If you were going to introduce such a breaking change, it would make more sense to simply inflate the current values to dramatically increase the range between them. Integers are simple to reason about, and, if they are in range, literals are never modified upon conversion to a numeric. An integer also gives the full range of discrete values available in the binary representation, as no bit patterns are reserved for NaN or Inf.

4 Likes

yep:

Exponentiation precedence was renamed to bit shift precedence, the implication being that any future addition of exponentiation operators will involve bifurcating the hierarchy.

In general, we do not revisit what could have been for settled proposals without evidence of active harm. Swift has enough other areas that require attention.

2 Likes

Those who cannot remember the past are condemned to repeat it.
- George Santayana

You're misunderstanding what this does. Precedence groups are partially-ordered, not totally-ordered. Declaring A as higher than B makes A transitively higher than anything that B is itself higher than, but it doesn't order A with anything else that is higher than B. Precedence groups form a graph, not a continuum.
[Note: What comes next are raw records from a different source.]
DFT results

## P63/mmc BaAgP(11-20) on Fm-3m BaF2(111), fit 2
r2SCAN+rVV10 with HSE06 band edges results
valence band discontinuity ΔE<sub>v</sub> (positive if higher in the film): 5.85 eV
conduction band discontinuity ΔE<sub>c</sub> (positive if higher in the film): -2.25 eV

## tantalum(V) nitride (110) (Cmcm) with a copper zinc germanium sulfide (001) (I-42m) overlayer
r2SCAN+rVV10 with HSE06 band edges results
valence band discontinuity ΔE<sub>v</sub> (positive if higher in the film): 1.20 eV
conduction band discontinuity ΔE<sub>c</sub> (positive if higher in the film): 0.627 eV

## gallium(II) sulfide (0001) (P6<sub>3</sub>/mmc) with a bismuth oxyfluoride (001) (P4/nmm) overlayer
r2SCAN+rVV10 with HSE06 band edges results
valence band discontinuity ΔE<sub>v</sub> (positive if higher in the film): -1.31 eV
conduction band discontinuity ΔE<sub>c</sub> (positive if higher in the film): 0.611 eV

## Pnma K2SO4(001) on P42/mnm SnO2(101), fit 2
r2SCAN+rVV10 with HSE06 band edges results
valence band discontinuity ΔE<sub>v</sub> (positive if higher in the film): -0.165 eV
conduction band discontinuity ΔE<sub>c</sub> (positive if higher in the film): 4.56 eV

## P-3m1 Mg3Nb6O11(11-20) on Fd-3m Si(110)
r2SCAN+rVV10 with HSE06 band edges results
valence band discontinuity ΔE<sub>v</sub> (positive if higher in the film): 0.114 eV
conduction band discontinuity ΔE<sub>c</sub> (positive if higher in the film): 0.180 eV

## MgSe<sub>2</sub> (110) (Pa-3) with a BaAu<sub>2</sub>P<sub>4</sub> (001) (Fddd) overlayer
r2SCAN+rVV10 with HSE06 band edges results
valence band discontinuity ΔE<sub>v</sub> (positive if higher in the film): 1.14 eV
conduction band discontinuity ΔE<sub>c</sub> (positive if higher in the film): -0.755 eV

## calcium stannate (001) (Pnma) with a cadmium sulfide (110) (F-43m) overlayer
r2SCAN+rVV10 with HSE06 band edges results
valence band discontinuity ΔE<sub>v</sub> (positive if higher in the film): 1.24 eV
conduction band discontinuity ΔE<sub>c</sub> (positive if higher in the film): -0.854 eV

## R-3m Sb2Te3(0001) on P43212 ZnP2(001)
r2SCAN+rVV10 with HSE06 band edges results
valence band discontinuity ΔE<sub>v</sub> (positive if higher in the film): 0.462 eV
conduction band discontinuity ΔE<sub>c</sub> (positive if higher in the film): -1.45 eV

## P-4m2 InGaAs2(100) [zincblende (110)] on Pbam Bi2Al4O9(100), fit 2
r2SCAN+rVV10 with HSE06 band edges results
valence band discontinuity ΔE<sub>v</sub> (positive if higher in the film): 2.47 eV
conduction band discontinuity ΔE<sub>c</sub> (positive if higher in the film): -0.831 eV

## barium titanate (100) (P4mm) with a praseodymium oxychloride (001) (P4/nmm) overlayer
r2SCAN+rVV10 with HSE06 band edges results
remark: 4f levels left out
valence band discontinuity ΔE<sub>v</sub> (positive if higher in the film): -1.38 eV
conduction band discontinuity ΔE<sub>c</sub> (positive if higher in the film): 1.22 eV

## SrZnF<sub>4</sub> (001) (I4<sub>1</sub>/a) with a Sr<sub>3</sub>BiN (100) (Pm-3m) overlayer
r2SCAN+rVV10 with HSE06 band edges results
valence band discontinuity ΔE<sub>v</sub> (positive if higher in the film): 6.79 eV
conduction band discontinuity ΔE<sub>c</sub> (positive if higher in the film): -0.145 eV

## silicon (110) (Fd-3m) with a SrGa<sub>4</sub>O<sub>7</sub> (100) (C2/c) overlayer, lattice match 2
r2SCAN+rVV10 with HSE06 band edges results
valence band discontinuity ΔE<sub>v</sub> (positive if higher in the film): -2.72 eV
conduction band discontinuity ΔE<sub>c</sub> (positive if higher in the film): 0.542 eV

## yttrium dititanate (110) (Fd-3m) with a niobium iron antimonide (110) (F-43m) overlayer
r2SCAN+rVV10 with HSE06 band edges results
valence band discontinuity ΔE<sub>v</sub> (positive if higher in the film): 3.35 eV
conduction band discontinuity ΔE<sub>c</sub> (positive if higher in the film): 0.109 eV

## Imm2 SrSi6N8(100) on Pm-3m BaSnO3(100)
r2SCAN+rVV10 with HSE06 band edges results
valence band discontinuity ΔE<sub>v</sub> (positive if higher in the film): 1.79 eV
conduction band discontinuity ΔE<sub>c</sub> (positive if higher in the film): 3.65 eV

## LaCuO<sub>2</sub> (01-12) (R-3m) with a zinc telluride (100) (F-43m) overlayer
r2SCAN+rVV10 with HSE06 band edges results
valence band discontinuity ΔE<sub>v</sub> (positive if higher in the film): 1.61 eV
conduction band discontinuity ΔE<sub>c</sub> (positive if higher in the film): -0.173 eV

## potassium bromide (110) (Fm-3m) with a zinc germanium arsenide (110) (I-42d) overlayer
r2SCAN+rVV10 with HSE06 band edges results
valence band discontinuity ΔE<sub>v</sub> (positive if higher in the film): 2.74 eV
conduction band discontinuity ΔE<sub>c</sub> (positive if higher in the film): -1.75 eV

formula  space group  system  method  remark  result  expt.
Y$_{5}$Ni$_{2}$Te  Fmmm  Se$_{\mathrm{Te}}$, substituted fraction x = 1/4  SevenNet-0 (machine-learned potential)  -  substitutional energy -0.10 eV  -
LaAl$_{2}$Ge$_{2}$  -  (11$\bar{2}$0) thin film, thickness ≈ 8 Å, Sr substituted for the outermost La  PBEsol  -  mean distance to the closest neighbouring atom 2.622 Å; vertical distance between the top and bottom atoms 6.691 Å; nearest-neighbor distance between a substituted site and the rest of the film 3.065 Å  -
CrSi (chromium monosilicide)  P4/nmm  -  r2SCAN  -  cell parameter a 3.006 Å; cell parameter along the c axis 5.119 Å; mass per unit volume 5.750 g/cm^3; mean distance to the closest neighbouring atom 2.423 Å; min. internuclear distance 2.423 Å  CrSi (cubic, P213): density 5.43 g/cm³ (theoretical density)
ZrFe3B2  P6/mmm  Cr substituting for Fe, 1 in 18  SOGGA  -  density of states N(E) averaged over approximately E$_{F}$ ± 0.4 eV 0.775 states/eV per atom; near-E$_{F}$ spin polarization -37.73 %; cell spin magnetic moment 19.55 Bohr magnetons; maximum atom-resolved spin moment 1.282 Bohr magnetons  -
LiMgBN2  I-4m2  neutral Mg vacancy, 45-atom cell  LDA  doubtful  cell spin magnetic moment 0.282 Bohr magnetons; maximum atom-resolved spin moment 0.026 Bohr magnetons  -
Mg3Y2  P4/mmm  (110) surface, 7.9 Å film  HSEsol  -  E$_{vac}$ − E$_{F}$ 3.68 eV  -
Mg$_{2}$IrAl$_{3}$  R$\bar{3}$m  Ag$_{\mathrm{Ir}}$, substituted fraction x = 1/8  HISS  -  density of states N(E) averaged over approximately E$_{F}$ ± 0.4 eV 0.284 states/eV per atom  -
AlBAs$_{2}$  R3m  As$_{\mathrm{Al}}^{×}$ (site 2 of 2), 72-atom supercell, referenced to the pure elements  PET-OMat-S (machine-learned potential)  -  formation enthalpy 1.84 eV  -
(11$\bar{2}$0) CoPtNi$_{3}$ surface  R3m  6.4 Å thick film  HSEsol  -  magnetic moment 1.02 μ_B/atom  -
Sc5Ga3  C2/m  Al substituting for Ga (site 2 of 2), 1 in 12  r2SCAN  -  density of states N(E) averaged over approximately E$_{F}$ ± 0.4 eV 0.819 states/eV per atom  -
BaNb$_{2}$O$_{6}$ (barium metaniobate)  Pbam  (100) surface plane, 12.1 Å thick film  HSE06  -  ionization potential 6.80 eV  -
La$_{3}$In$_{5}$  Cmcm  -  r²SCAN+SOC  -  density of states N(E) averaged over approximately E$_{F}$ ± 0.4 eV 0.685 states/eV per atom  -
Hf$_{5}$Ga$_{6}$  Cmmm  V$_{\mathrm{Hf}}^{×}$ (site 2 of 3), 44-atom host supercell, Hf-rich regime  r2SCAN  -  formation enthalpy 3.31 eV  -
InAl$_{4}$P$_{4}$As  Imm2  -  HISS  -  calculated widest band gap in the vicinity of the Fermi level 2.201 eV; calculated E$_{gap}$ (HOMO-LUMO) 2.201 eV  -
Ca$_{4}$S$_{3}$  R$\bar{3}$m  -  PET-OMat-S (machine-learned potential)  -  minimum optical phonon frequency ω$_{min}$ at the Γ point (imaginary modes negative) 77.20 cm⁻¹  -
MnAu$_{2}$Al  P4/mmm  V$_{\mathrm{Au}}^{×}$, 32 atoms per supercell  r²SCAN+rVV10  not the ground state  density of states N(E) averaged over approximately E$_{F}$ ± 0.4 eV 0.389 states/eV per atom; near-E$_{F}$ spin polarization -24.06 %; cell spin magnetic moment 33.92 Bohr magnetons; maximum atom-resolved spin moment 4.260 Bohr magnetons  -
Bi$_{4}$SeS$_{2}$  R$\bar{3}$m  S$_{\mathrm{Se}}^{×}$, 28 atoms per supercell  rMGGAC  -  density of states N(E) averaged over approximately E$_{F}$ ± 0.4 eV 0.158 states/eV per atom  -
MgZn$_{3}$Se$_{2}$TeS  Cm  -  rev-vdW-DF2  doubtful: it includes the strain energy of another functional's geometry  formation energy from the elements -0.77 eV atom⁻¹  -
InSbSe  Pm  2D sheet, N = 2 layers  r²SCAN+D3(BJ)  doubtful  EA 3.63 eV  -
ScTiIr  P31m  Hf$_{\mathrm{Ti}}$, substituted fraction x = 1/9  r2SCAN  -  density of states N(E) averaged over approximately E$_{F}$ ± 0.4 eV 0.972 states/eV per atom  -
(100) IrZn$_{8}$ surface  I4/mmm  4.1 Å thick film  r2SCAN  -  E$_{vac}$ − E$_{F}$ 4.06 eV  -
Mg2AgGa8  P4/mmm  neutral Ag-on-Ga antisite (site 2 of 3), 33-atom cell  r2SCAN  -  mean outward relaxation of the nearest neighbours around the defect -0.004 Å; largest displacement of a host atom 0.068 Å  -
(11$\bar{2}$0) RbErO$_{2}$ surface  R$\bar{3}$m  5.2 Å thick film  PBEsol  -  mean distance to the closest neighbouring atom 2.347 Å; extent of the slab's atomic coordinates along the surface normal 4.038 Å; min. internuclear distance 2.122 Å  -
(110) IrCo$_{2}$Al surface  P4/mmm  9.2 Å thick film  LDA  doubtful  E$_{vac}$ − E$_{F}$ 4.91 eV  -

Simulation summary

Compound & Space group & Case & Functional & Remark & Result \\
\hline
bare Ru(0001) & - & methoxo(methyl)bis(methylcyclopentadienyl)hafnium adsorbed on a full inhibitor layer of aniline (bound by aniline → C6H6N* + ½ H2; 1.9 per nm²), less one molecule per cell,, 1.57 nm² cell & transition-state theory on r2SCAN+rVV10 & not checked against measurements; with estimated vibrations & Arrhenius E_a for molecular desorption at 250 °C 1.89 eV; log10(ν_des / s⁻¹) for desorption of the intact molecule at 250 °C 21.4; log10(k_des/s⁻¹) for molecular desorption at 150 °C -1.2; log10(k_des/s⁻¹) for molecular desorption at 250 °C 3.2; log10(k_des/s⁻¹) for molecular desorption at 350 °C 6.1 \\
model SiOCH: methylated a-SiO2, 2.8 Si-CH3 nm⁻², 1.4 OH nm⁻² & - & methanesulfonic acid adsorbed, surface cell area 1.45 nm² & transition-state theory on r2SCAN+rVV10 & not checked against measurements; one patch of a glass that a learned potential made; the slab may have a lower form & Arrhenius E_a for molecular desorption at 250 °C 0.88 eV; log10(ν_des / s⁻¹) for desorption of the intact molecule at 250 °C 17.7; log10(k_des/s⁻¹) for molecular desorption at 150 °C 7.2; log10(k_des/s⁻¹) for molecular desorption at 250 °C 9.3; log10(k_des/s⁻¹) for molecular desorption at 350 °C 10.6; log10(k_des/s⁻¹) for molecular desorption at 450 °C 11.6 \\
ZnGaInO4 & P2/m, no. 10 & substitutional Mn on the Ga site (Mn_{Ga}), cation-ordered structure, total magnetic moment 2 μB for q = +2 and 3 μB for q = +1 & r2SCAN + one-dimensional multiphonon theory with HSE06 coupling & one charge would lose its carrier to a band; such values missed their lab check badly, and real capture can be far faster & direct MPE hole capture cross section at 300 K (initial charge +1) 2.1e-23 cm² \\
Ir & Fm-3m, no. 225 & strained along the (111) plane normal, no lateral cell relaxation & r2SCAN meta-GGA & past the first instability in r2SCAN & bond length d of the most stretched Ir–Ir pair at a tensile strain of 9% 2.883 Å; bond length d of the most stretched Ir–Ir pair at a tensile strain of 12% 2.939 Å; bond length d of the most stretched Ir–Ir pair at a tensile strain of 15% 2.996 Å; bond length d of the most stretched Ir–Ir pair at a tensile strain of 18% 3.053 Å; bond length d of the most stretched Ir–Ir pair at a tensile strain of 21% 3.110 Å; bond length d of the most stretched Ir–Ir pair at a tensile strain of 24% 3.168 Å \\
bixbyite In2O3 & - & substitutional C on the O site paired with substitutional Ge on the In site (C_{O}–Ge_{In}), charge +3, on the In site with 6 O at 2.13 to 2.23 Å, atom: Ge with 2 O at 1.89 to 1.91 Å and 1 C at 1.96 Å, part of the defect & PBEsol ΔSCF on r2SCAN geometries & such values missed their lab check & Ge 2p XPS chemical shift vs. Ge on the In site (q = +1) -0.24 eV \\
clean c-TaN(100) substrate, distorted, after SiH2Cl2 adsorption & - & intact molecule, surface coverage 0.65 nm^-2 & r2SCAN+rVV10 & the thin slab distorts; the surface is metastable, as it has a lower form; at best metastable, as a reacted form is lower in r2SCAN+rVV10 & net atoms-in-molecules (Bader) charge on the adsorbate 0.04 e; Δφ upon adsorption 0.22 eV \\
F at the Σ3 (111)[1-10] symmetric tilt grain boundary in fcc Cu & - & one solute atom per 0.66 nm² & r2SCAN meta-GGA & only its sign was checked against measurements & change in ideal work of separation per segregant atom, Rice-Wang thermodynamic model, segregant at its most favourable site on either fracture surface (negative if embrittling) -2.43 eV; change in work of separation per unit area (solute at its most stable site on either fracture surface) -0.59 J/m^2 \\
Si27C18O45H54 model of porous organosilicate glass (SiCOH) with two methyls for every three silicon atoms & - & reaction Si-CH3 + HF → Si-F + CH4 of one molecule with one Si-CH3 bond, single site chosen for a low-energy product: bond length 1.84 Å, Si under attack with 3 O and 1 C neighbors, departing C with 3 H and 1 Si neighbors and angles to the bond of 109°, 111° and 113° & r2SCAN+rVV10 & not checked against measurements; the glass is a bond-switching model & reactant complex energy with respect to the isolated molecule and the empty glass -0.22 eV \\
c-Si & - & B-vacancy complex (B_{Si}–Va_{Si}), charge -1, spin 1, about C3v symmetry, nucleus: Si with 4 Si at 2.36 to 2.37 Å, 2.37 Å from the atom with the most spin, mean of 6 alike & PBEsol on HSE06 geometries & - & Voronoi spin population of the atom 0.047 electrons \\
Ti(NH)I(a) → TiNI(a) + H(a) on TiN(100)-N/Ti & - & - & r2SCAN+rVV10//rev-vdW-DF2 & the same calculation in rev-vdW-DF2 missed its lab check; the barrier may be too low, as DFT didn't follow the whole path & reaction barrier measured from the adsorbed reactant 0.97 eV \\
surface reaction CH2CHCH2_ads → CH2CHCH_ads + H_ads on single-crystal Rh(211) & - & - & rev-vdW-DF2 & not checked against measurements & surface reaction energy ΔE, each adsorbate in its own cell 0.26 eV \\
amorphous In-Ga-Zn oxide (In:Ga:Zn = 2:1:2) & - & Ga atom (with a share of the trapped electrons; neighbours O at 1.84, 1.85, 1.86 and 1.89 Å; nearest metal Ga at 2.96 Å; 2.4 Å from the defect) at an O vacancy (charge 0; the missing O was bonded to 1 In, 1 Ga and 1 Zn; nearest metals Zn at 1.7 Å, In at 1.8 Å, Ga at 2.4 Å, Zn at 2.9 Å and In at 3.2 Å) & LAK on r2SCAN geometries & such values missed their lab check; a learned potential made the glass & ⁷¹Ga quadrupole coupling constant (C_Q) 34.6 MHz; EFG tensor asymmetry 0.33 \\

Custom operators often link themselves into the system hierarchy so that they're higher than operators like =, ??, and ==, but they often intentionally do not associate with the arithmetic operators, which is something that is expressible with Swift's system but not with a fractional numeric precedence score.

11 Likes

Echoing what John said, if we had this system from day 1, we probably would have been more aggressive about having operators that are unordered w.r.t. each other--for instance, it would make good sense to have bitwise operators have incomparable precedence vs. arithmetic operators on integers. It's a source-breaking change now, but we can at least avoid introducing more cases where operators have ordered precedence and we'd prefer that they not.

6 Likes

thank you both, i understand the reasoning now.

so, if we did it earlier, because it is not immediately obvious
whether: a + b & c
means: a+b & c
or: a + b&c

it is better to leave it intentionally undefined and force users to always put parens. without favouring one way or another (despite the fact that choosing such a default would allow avoiding parens in "half" of the cases).

it increases the number of () and makes the language a bit more complex than the old one (graph vs list) but if people find it useful - good.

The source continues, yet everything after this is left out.